RMIT University Vietnam has awarded 110 scholarships with a value of 32 billion VND ($1.3 million) to prospective and current students at recent scholarship awards ceremonies at its Saigon South and Hanoi campuses.
The scholarships, which are allocated across nine categories and cover 100, 50 and 25 per cent of tuition fees, are offered in a variety of subject areas, including business, communication, creative fields and technology.
RMIT Vietnam President Professor Gael McDonald said that the University’s annual scholarship program is part of its effort to give back to both te country and the broader community.
“RMIT Vietnam operates under a not-for-profit model, with profits remaining in Vietnam and reinvested back into the University by presenting scholarships, improving teaching facilities and sharing teaching methodologies with local universities,” Professor McDonald said. “The 32 billion VND worth of scholarships awarded this year has added to the 270 billion VND in scholarships awarded over the last 17 years.”
Professor McDonald believes that this year’s scholarship winners will become change-makers and innovators who will give back to their communities, just like previous recipients.
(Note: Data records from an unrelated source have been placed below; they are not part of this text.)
Within r2SCAN+rVV10, cubic Ca6YTe8 in No. 225 is found to have a computed band gap in the presence of spin-orbit coupling of 0.00 eV.
monoclinic SrCu2F8 in No. 12 was studied in r2SCAN+rVV10, where its average atomic basin volume of strontium from Bader analysis equals 17.6 Å3, its average atomic basin volume of copper from Bader analysis equals 8.1 Å3 and its average atomic basin volume of fluorine from Bader analysis equals 14.6 Å3.
Within r2SCAN+SOC, triclinic FrPH in No. 1 is found to have a valence-band spin-splitting energy of 58 meV and a conduction-band spin splitting of 7 meV.
monoclinic HgPu(PO4)2 in No. 12 was studied in HSE06 hybrid DFT, where its computed smallest valence-to-conduction band separation at the same k-point equals 3.12 eV.
monoclinic Zr2Fe5SiB2 in No. 6 was studied in r2SCAN meta-GGA, where its Zr-4d N(EF) per eV per Zr atom equals 0.19, its Fe-3d N(EF) per eV per Fe atom equals 0.59, its Si-3p N(EF) per eV per Si atom equals 0.052 and its B-2p N(EF) per eV per B atom equals 0.075.
Within r2SCAN meta-GGA, tetragonal PtCu4Zn5 in No. 123 is found to have a L* of 90, an a* of -2, a CIELAB yellow-blue coordinate b* of 35 and a metric chroma C*ab of 35.
Within r2SCAN meta-GGA, tetragonal ScAgAs2 in No. 129 is found to have an absorption cross section per unit volume of a small sphere in water from 400 to 700 nm of 15 μm²/μm³ and an absorption cross section per unit volume of a small sphere in water from 700 to 1350 nm of 5.4 μm²/μm³.
Within r2SCAN meta-GGA, rhombohedral TiSnSe2 in No. 166 is found to have a reflectance at a wavelength of 450 nm of 38 %, a reflectance at a wavelength of 550 nm of 53 %, a reflectance at a wavelength of 633 nm of 52 % and a reflectance at a wavelength of 650 nm of 50 %.
InSeF in C2/m was studied in r2SCAN+rVV10, where its CB effective mass mn* within the layers equals 0.25 mₑ, its electron DOS effective mass equals 0.25 mₑ, its 300 K effective density of conduction-band states NC equals 3.1e+18 per cm³, its energy of the next conduction band above the lowest one equals 2.07 eV, its hole effective mass mh* equals 0.71 mₑ and its in-plane effective mass of holes equals 0.53 mₑ.
triclinic Ba6Ti2Nb10Si8O51 in No. 1 was studied in r2SCAN shifted to the HSE06 gap, where its refractive index n (λ → ∞) equals 1.95, its high-frequency dielectric constant ε∞ equals 3.79, its 589 nm refractive index equals 2.00, its birefringence Δn at long wavelengths equals 0.057, its 589 nm birefringence equals 0.062 and its Abbe number Vd equals 26.
Within r2SCAN+U+rVV10, trigonal Cs3CdMn2Cl9 in No. 164 is found to have a me* of 0.38 mₑ.
NbAuZnGa in Pmmm was studied in r2SCAN meta-GGA, where its unscreened Drude plasma frequency ħω_p equals 4.44 eV, its lowest unscreened intraband plasma energy over electric-field directions equals 3.90 eV, its lowest plasmon frequency equals 14.82 eV, its percentage of solar radiation absorbed by an opaque slab equals 51 %, its visible transmittance T_vis at a film thickness of 10 nm equals 31 % and its width of the hyperbolic region equals 0.00 eV.
Within r2SCAN+rVV10, antimony-121 Mössbauer spectra of orthorhombic Ba2GeSbTe5 in No. 36 is found to have an isomer shift at Sb nuclei (InSb standard) of -6.59 mm/s, an e²qQ for Sb of 4.39 mm/s, a zz component of the Sb electric-field-gradient tensor in its principal axis system of -10.0 ×10²¹ V/m² and a η of the EFG at Sb of 0.62.
Within r2SCAN meta-GGA, monoclinic Sr6ZnRu2O12 in No. 12 is found to have a Ru quadrupolar coupling magnitude of 9.88 MHz and a highest Ru NQR frequency of 2.72 MHz.
tetragonal Ni2RuZn in No. 123 was studied in r2SCAN meta-GGA, where its logarithmic volume derivative of the magnetic moment equals 3.68 and its modulus of hydrostatic compression equals 207 GPa.
tetragonal Sr2Pd4AuAs3 in No. 115 was studied in r2SCAN meta-GGA, where its average atomic basin volume of strontium from Bader analysis equals 18.3 Å3, its average atomic basin volume of palladium from Bader analysis equals 20.1 Å3, its average atomic basin volume of gold from Bader analysis equals 22.4 Å3 and its average atomic basin volume of arsenic from Bader analysis equals 21.1 Å3.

“Our scholarship winners all have one thing in common: they embody RMIT’s values of passion, impact, inclusion, agility, courage and imagination,” Professor McDonald said. “These are the values that we look for, and they are the very values that will help our students make a memorable impact.”
Of the 868 students who applied this year, only 110 were able to meet or exceed the standards of the tough scholarship selection process, Professor McDonald added.
At the ceremony held at the Saigon South campus, Bachelor of Design Studies student Ngo Viet Dung shared his feelings of honour and excitement while being awarded the most prestigious scholarship at RMIT Vietnam – the President’s Scholar Award.
“I am so excited to immerse myself in such a multi-cultural environment where I can be more open-minded and enjoy student life to the fullest,” said Dung, who decided to switch to a creative program after undertaking an English Teaching degree at another university for two years.
“I believe RMIT is an environment most suitable for the accumulation of knowledge, which will help me climb up the career ladder, as my goal is to work with international artists and join the movement of designers who are making Vietnamese designs more popular around the world.”